This file photo shows the Israeli settlement of Maale Adumim in the Israeli-occupied West Bank. (Photo by Reuters)

The Israeli cabinet has approved the "legalization" of five settlement outposts in the occupied West Bank, and further sanctions on the Palestinian Authority for supporting cases against the regime in international courts.

"The Security Cabinet authorized one outpost for every country that unilaterally recognized Palestine as a state in the last month," Israel’s extremist finance minister Bezalel Smotrich said late Thursday night.

Last month, Spain, Ireland and Norway formally recognized the Palestinian state, joining over 140 UN member states that have recognized its statehood over the past four decades.

Slovenia and Malta have also indicated they plan to formally recognize the state of Palestine.

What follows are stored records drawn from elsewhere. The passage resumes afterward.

phenanthrene (C₁₄H₁₀), under 3 GPa by r2SCAN+D3(BJ) → volume 8.1 Å^3/atom [observed: C14H10 (P21) at ambient pressure: volume = 10.09 Å³/atom (diffraction)]
HfVBr6 in P-31m, spins parallel by LDA → volume 26.5 Å^3/atom
triclinic C₁₄H₁₄N₄O₄ in P1̄, (100) biaxial strain, ε = +3% by r2SCAN+D3(BJ) → volume 9.4 Å^3/atom [observed: unstrained C14H14N4O4 (P-1): volume = 9.93 Å³/atom (298 K, diffraction)]
rhombohedral Cd₇S₅SeTe in R3m, under 1.5 GPa by r2SCAN → volume 21.4 Å^3/atom
trigonal ordered HgS₀.₂₅Se₀.₇₅ in P3m1 by PBEsol → volume 28.2 Å^3/atom
tetragonal Ca₂TaPt₄Si₃ in P4̄m2 by optB88-vdW → volume 18.3 Å^3/atom
orthorhombic Pb₃Hg₂S₄Te in Imm2 by PET-OMat-S (machine-learned potential) → volume 34.4 Å^3/atom
tetragonal VAs₂ in I4/mmm by PET-OMat-S (machine-learned potential) → volume 15.5 Å^3/atom
rhombohedral Zn₃Al₂S₅Se in R3, (0001) biaxial strain, ε = +3% by PET-OMat-S (machine-learned potential) → volume 22.8 Å^3/atom
Ge3Se2Te in P3m1 by optB88-vdW → volume 26.4 Å^3/atom
orthorhombic TiTaCo₄Ni₂ in Pmm2 by LDA (remark: doubtful) → volume 11.0 Å^3/atom
rhombohedral CaPbC₂O₆ in R3̄ by PBEsol → volume 13.3 Å^3/atom
monoclinic Ag₂CO₃ in P2₁/m, +0.75% [100] uniaxial strain by r2SCAN → volume 12.6 Å^3/atom [observed: unstrained Ag2CO3 (P21/m): volume = 12.57 Å³/atom (diffraction)]
trigonal Ca₂Al₂Te₅ in P3̄m1, (0001) biaxial strain, ε = +0.8% by PET-OMAD-S+D3(BJ) (machine-learned potential) → volume 30.7 Å^3/atom
trigonal ordered Cr₃Sn₀.₅Si₀.₅ in P3̄ by PBEsol → volume 12.2 Å^3/atom
orthorhombic YLuSi₂ in Amm2 by PET-OMat-S (machine-learned potential) → volume 21.0 Å^3/atom
Mg3Nb6O11 in P-3m1, -2.25% biaxial strain in the (0001) plane by HSE06 → volume 11.4 Å^3/atom [observed: unstrained Mg3Nb6O11 (P-3m1): volume = 11.80 Å³/atom (diffraction)]
rhombohedral HgIn₄As₄S in R3m by r2SCAN → volume 28.1 Å^3/atom
epsilon-TeI₄, (001) biaxial strain, ε = -2.4% by rev-vdW-DF2 → volume 40.4 Å^3/atom
tetragonal LaSb₂ in P4/nmm by MACE-MPA-0 (machine-learned potential) → volume 31.0 Å^3/atom
rhombohedral SrLa₂PbO₆ in R3̄ by MACE-MPA-0 (machine-learned potential) → volume 17.3 Å^3/atom
trigonal Sc₃Au₂Cu in P3̄m1 by HSE06 → volume 18.9 Å^3/atom
hexagonal TaNi₇ in P6̄m2 by MACE-MPA-0 (machine-learned potential) → volume 11.7 Å^3/atom
trigonal Ca₃Sc₃Si₂TaO₁₄ in P321 by r2SCAN → volume 13.1 Å^3/atom
hexagonal Ag₂PbHfO₄ in P6̄m2 by PBEsol → volume 16.3 Å^3/atom
monoclinic InGaNAs in Cm by r2SCAN → volume 18.8 Å^3/atom
rhombohedral KTlPb₂Br₆ in R3 by PET-OMAD-S (machine-learned potential) → volume 37.2 Å^3/atom
MgCd2HgS4 in I-42m, +0.8% uniaxial strain along [100] by LDA → volume 23.7 Å^3/atom
cubic CrIr₃ in Pm3̄m, +1.5% [111] uniaxial strain by r2SCAN → volume 13.9 Å^3/atom
cubic Na₂O in Fd3̄m, (111) biaxial strain, ε = +2% by HSE06 → volume 41.4 Å^3/atom [observed: unstrained Na2O (Fm-3m): volume = 14.25 Å³/atom (diffraction)]
orthorhombic SnSi₂ in Pmna, +3% [010] uniaxial strain by PET-OMat-S (machine-learned potential) → volume 24.4 Å^3/atom
γ-Li₃PO₄, (010) biaxial strain, ε = +3% by PBEsol → volume 10.2 Å^3/atom [observed: unstrained Li3PO4 (Pnma): volume = 9.93 Å³/atom (diffraction)]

First-principles data

With SevenNet-l3i5 (machine-learned potential), we obtain for the (110) surface of elpasolite Rb2NaNiF6 (5.9 Å film) a surface energy of 0.41 J/m^2.

With r2SCAN+SOC, we obtain for a neutral Rb vacancy in cubic rubidium hexachlorotechnetate(IV) (space group Fm-3m) (36-atom cell, from the pure elements) an energy of formation of 4.41 eV.

With RS-DDH, we obtain for Rb2AgBr3 (space group Pnma) a computed max. energy gap near EF of 5.486 eV and a computed energy of the lowest unoccupied state relative to the highest occupied state of 5.486 eV.

With r2SCAN, we obtain for H substituting for O (site 2 of 2) in YBiV2O8 (space group I-4m2) (4.17% H) (remark: doubtful: differences from other cells or methods may come from unequal k-meshes, smearings or other settings) a maximum local spin moment of 0.697 Bohr magnetons.

With HSE06, we obtain for the (100) surface of tetragonal BaMg2Si2 (space group I4/mmm) (9.2 Å film) (remark: doubtful: it includes the strain energy of another functional's geometry) a surface energy of 0.92 J/m^2.

Calculations on a neutral Zn-on-Ta antisite in TaCu2Zn3 (space group P4/mmm) (24-atom cell, from the pure elements) with r2SCAN yield an energy of formation of 0.64 eV.

Calculations on a neutral Cu vacancy (site 5 of 6) in Mg3Cu8Zn (space group Cm) (36-atom cell, from the pure elements) with rMS-RPBEl (remark: doubtful: it includes the strain energy of another functional's geometry) yield an energy of formation of 1.04 eV.

With rVV10, we obtain for a substitutional P impurity at the Te site (site 3 of 3) in triclinic ordered PtSe1.4Te0.6 (space group P1) (1 in 6) an electronic DOS in a window of about ±0.4 eV centered on the Fermi energy of 0.306 states/eV per atom.

Calculations on a neutral Se vacancy (site 6 of 8) in triclinic ordered Hf0.5Zr0.25Ti0.25Se2 (space group P1) (24-atom cell) with r2SCAN+D3(BJ) yield an average outward breathing displacement of the defect's nearest neighbours of 0.291 Å and a maximum host-atom displacement of 0.351 Å.

Calculations on a neutral Mg vacancy in tetragonal MgGa3 (space group I4/mmm) (36-atom cell, Mg-rich) with MACE-MPA-0 (machine-learned potential) yield an energy of formation of 0.56 eV.

Calculations on V4InC2As (space group P-6m2) with PBEsol+DMFT yield a computed band gap of 0.00 eV.

Calculations on a neutral H interstitial defect in rhombohedral Hf4NbCN4 (space group R3m) (30-atom cell) with r2SCAN yield a maximum host-atom displacement of 0.181 Å.

With PET-MAD-S 1.6 (machine-learned potential), we obtain for trigonal ordered TaW4.5Mo0.5 (space group P-3m1) (remark: without LO-TO splitting) an ω_max(Γ) of 211 1/cm.

Calculations on a substitutional Li impurity at the Pt site (next to 11 Pt and 1 Ti) in tetragonal TiPt8 (space group I4/mmm) (12.5% Li) with optB88-vdW yield an electronic DOS in a window of about ±0.4 eV centered on the Fermi energy of 0.703 states/eV per atom.

Calculations on the (010) surface of monoclinic V2Ti2O7 (space group C2/m) (8.6 Å film) with r2SCAN+D3(BJ)-ATM yield a work function Φ of 4.75 eV.

Calculations on Cr substituting for W in HfWSi (space group Pnma) (1 in 8) with r2SCAN yield an energy of substitution of 0.43 eV.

Calculated properties

HSE06 hybrid DFT gives a neutral Ag vacancy in Pd3AgCu2 (P4/mmm) (24-atom cell) (remark: doubtful) a density of states N(E) averaged over approximately E$_F$ ± 0.4 eV of 0.496 states/eV per atom.

AM05 predicts that the (1 1 0) face of Fe-Pd-Al compound FePdAl$_2$ (P4/mmm, tetragonal) (6.2 Å slab) has a net spin moment of 0.4 μ_B/atom.

r²SCAN+D3(BJ) predicts that a sheet of zirconium tantalum selenide (Zr$_2$TaSe$_6$) (R$\bar{3}$, rhombohedral) (2-layer-thick film) has an E$_{vac}$ − E$_F$ of 5.1 eV.

DFT-LDA predicts that the (1 0 0) face of Sc-Ni-In compound Sc$_2$Ni$_2$In (P4/mbm, tetragonal) (10.6 Å slab) has an E$_{vac}$ − E$_F$ of 3.5 eV.

PET-OMat-S (machine-learned potential) predicts that a neutral vacancy on the Te sublattice (site 2 of 3) in ordered Mg$_{0.25}$Hg$_{0.75}$Te (Pmn2$_1$, orthorhombic) (32-atom supercell, elemental reference states) has an E$_{form}$ of 1.6 eV.

r2SCAN meta-GGA predicts that a substitutional Zn impurity at the Cu site (next to 2 Cr and 10 Cu) in Cr-Cu compound CrCu$_7$ (Fm$\bar{3}$m, cubic) (1-in-28 replacement) has a unit-cell edge length a of 7.272 Å, an average bond length at the dopant site (12 nearest neighbors) of 2.587 Å and a relative change in volume per atom of 0.511 %.

DFT-LDA gives a substitutional Cu impurity at the Pt site in A15 PtV$_3$ (1-in-8 replacement) a density of states N(E) averaged over approximately E$_F$ ± 0.4 eV of 1.246 states/eV per atom.

r²SCAN+SOC predicts that yttrium platinum telluride (Y$_2$PtTe) (R$\bar{3}$m, rhombohedral) has a density of states N(E) averaged over approximately E$_F$ ± 0.2 eV of 0.493 states/eV per atom and an avg. Fermi velocity v$_F$ of 2.876 10⁵ m/s.

HISS gives neutral antisite Ta on the Ni sublattice (12-fold site) in tantalum nickel arsenide (TaNi$_7$As$_2$) (I4/mmm, tetragonal) (50-atom supercell) a density of states N(E) averaged over approximately E$_F$ ± 0.4 eV of 0.411 states/eV per atom.

HSE06 hybrid DFT predicts that a (0 1 0)-oriented Mg$_3$S$_2$Se surface (Immm, orthorhombic) (5.3 Å slab) has a valence band maximum below the vacuum level of 5.8 eV.

HISS predicts that the (1 1 0) face of V-Pd compound V$_5$Pd (C2/m, monoclinic) (11.4 Å slab) has a density of states N(E) averaged over approximately E$_F$ ± 0.2 eV of 0.581 states/eV per atom.

r2SCAN meta-GGA gives a (1 0 0)-oriented HgLi$_2$SiSe$_4$ surface (I$\bar{4}$2m, tetragonal) (14.3 Å slab) a computed minimum direct band gap of 1.117 eV.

triclinic Al$_4$PAsSb$_2$ (P1), neutral Sb$_{\mathrm{P}}$, simulation box of 32 atoms / HSE06@PBE (remark: doubtful) / computed maximum bandgap in the neighbourhood of the Fermi energy: 1.288 eV
Ni2Cu3 (C2/m) / SevenNet-l3i5 (machine-learned potential) / heat of formation: 0.02 eV per atom
ThGeSe (I4/mmm), Bi substituting for Ge, 1 in 10 / r2SCAN+rVV10 / D(E) averaged from about 0.4 eV below to about 0.4 eV above E$_F$: 0.219 states/eV per atom
orthorhombic ZrGe$_2$O$_6$ (C222) / LDA (remark: doubtful) / direction-averaged hole mass m$_h$ (harmonic mean): 2.857 mₑ
Sr2Ni2SiGe (Pmm2), As substituting for Ge, 1 in 4 / r2SCAN / ΔE$_{sub}$: -1.22 eV
hcp Ir, neutral B$_{\mathrm{i}}$, simulation box of 36 atoms / PBEsol / largest atomic shift in the host crystal: 0.129 Å
orthorhombic AlGa$_2$N$_3$ (Imm2), neutral V$_{\mathrm{N}}$ (next to 1 Al and 3 Ga), simulation box of 30 atoms / PBE0@PBE / computed maximum bandgap in the neighbourhood of the Fermi energy: 2.273 eV / computed HOMO-LUMO gap: 1.454 eV / total magnetization of the cell: 1 Bohr magnetons / maximum spin magnetic moment on a single atom: 0.122 Bohr magnetons; vs observed: AlGa2N3 (alloy, P63mc): band gap 4.09 eV (film, photoluminescence peak)
3R-MoSSe, sheet, 3-layer slab / HSE06 (remark: doubtful) / VBM depth below vacuum: 6.16 eV
orthorhombic InGa$_2$P$_3$ (Cmc2$_1$) / PBEsol / computed direct gap E$_g$,dir: 1.082 eV
trigonal Rb$_2$LiFeF$_6$ (P-3m1) / MACE-MPA-0+D3(BJ) (machine-learned potential) / V/N: 16.4 Å^3/atom; vs observed: Rb2LiFeF6 (R-3m): volume 14.37 Å³/atom (diffraction)
monoclinic Ge$_3$STe$_2$ (Cm) / PBEsol / compression modulus: 46 GPa
hexagonal ZrSiC$_2$ (P6$_3$mc), (11-20)-oriented surface, 5.0 Å slab / PBE / VBM depth below vacuum: 3.74 eV
monoclinic Hf$_2$PS$_2$Cl (Pm), sheet, 4-layer slab / optB86b-vdW (remark: doubtful: the gap is so narrow that the bands may be crossed or inverted) / computed direct gap E$_g$,dir: 0.165 eV
tetragonal LaRuSi (P4/nmm), Al$_{\mathrm{Si}}$, site fraction 1/8 / PBE / D(E) averaged from about 0.4 eV below to about 0.4 eV above E$_F$: 0.725 states/eV per atom
AlCl3 (C2/m), sheet, 2 layers / r2SCAN+D4 / CBM depth below vacuum: 2.12 eV
orthorhombic HfTa$_3$ (Cmmm), (010)-oriented surface, 9.5 Å slab / PBE (remark: doubtful: it includes the strain energy of another functional's geometry) / surface energy γ: 2.01 J/m^2
RuZr, (110) film, about 11 Å thick, with Co for the outermost Ru / PBEsol / D(E) averaged from about 0.2 eV below to about 0.2 eV above E$_F$: 0.564 states/eV per atom
monoclinic Sn$_4$Se$_3$S$_5$ (Cm), sheet, 2-layer slab / PBE+D3 (remark: doubtful) / VBM depth below vacuum: 6.27 eV
PdPtTe2Se2 (P3m1), neutral Pt vacancy, 24-atom cell / PBEsol / average displacement of first-nearest-neighbor atoms away from the defect site: 0.099 Å / largest atomic shift in the host crystal: 0.206 Å
orthorhombic CGeSi$_4$ (Imm2), (010)-oriented surface, 7.2 Å slab / PBE (remark: doubtful: it includes the strain energy of another functional's geometry) / surface energy γ: 1.03 J/m^2
monoclinic YScN$_2$ (C2/m), (010)-oriented surface, 8.3 Å slab / PW91 / computed band-gap energy: 0.28 eV
TiZrO4 (P4/nbm) / MACE-MPA-0 (machine-learned potential) / heat of formation: -3.31 eV per atom; vs observed: TiZrO4 (alloy, Pbcn): formation enthalpy -2024 kJ/mol (298.15 K, oxide-melt solution calorimetry)
trigonal WSSe (P-3m1), sheet, 3-layer slab / PBE+D3(BJ) (remark: doubtful) / CBM depth below vacuum: 4.30 eV
rhombohedral Zr$_2$CN (R-3m), (11-20)-oriented surface, 6.5 Å slab / MACE-MPA-0 (machine-learned potential) / surface energy γ: 2.76 J/m^2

The five settlement outposts are Evyatar, Givat Assaf, Sde Efraim, Heletz, and Adorayim.

The extremist minister said that sanctions against the Palestinian authority came after "weeks of discussion" and were an "appropriate response" to the Palestinian Authority’s activity against the regime at the International Court of Justice, the International Criminal Court, and the United Nations.

The sanctions include the cancellation of exit visas for PA officials.

Further restrictions were also declared regarding Palestinian construction in Area B of the West Bank, which is under the Palestinian Authority’s administration, in violation of signed agreements.

According to the Smotrich-proposed measures, the so-called Higher Planning Council for the West Bank is also expected to meet to advance the approval of thousands of additional settler units in the occupied territory.

More than 600,000 Israelis live in over 230 settlements built since the 1967 Israeli occupation of the West Bank and East al-Quds.

The international community views the settlements – hundreds of which have been built across the West Bank since Israel’s occupation of the territory in 1967 – as illegal under international law and the Geneva Conventions due to their construction on the occupied territories.

Palestinians want the West Bank as part of a future independent state with East al-Quds as its capital.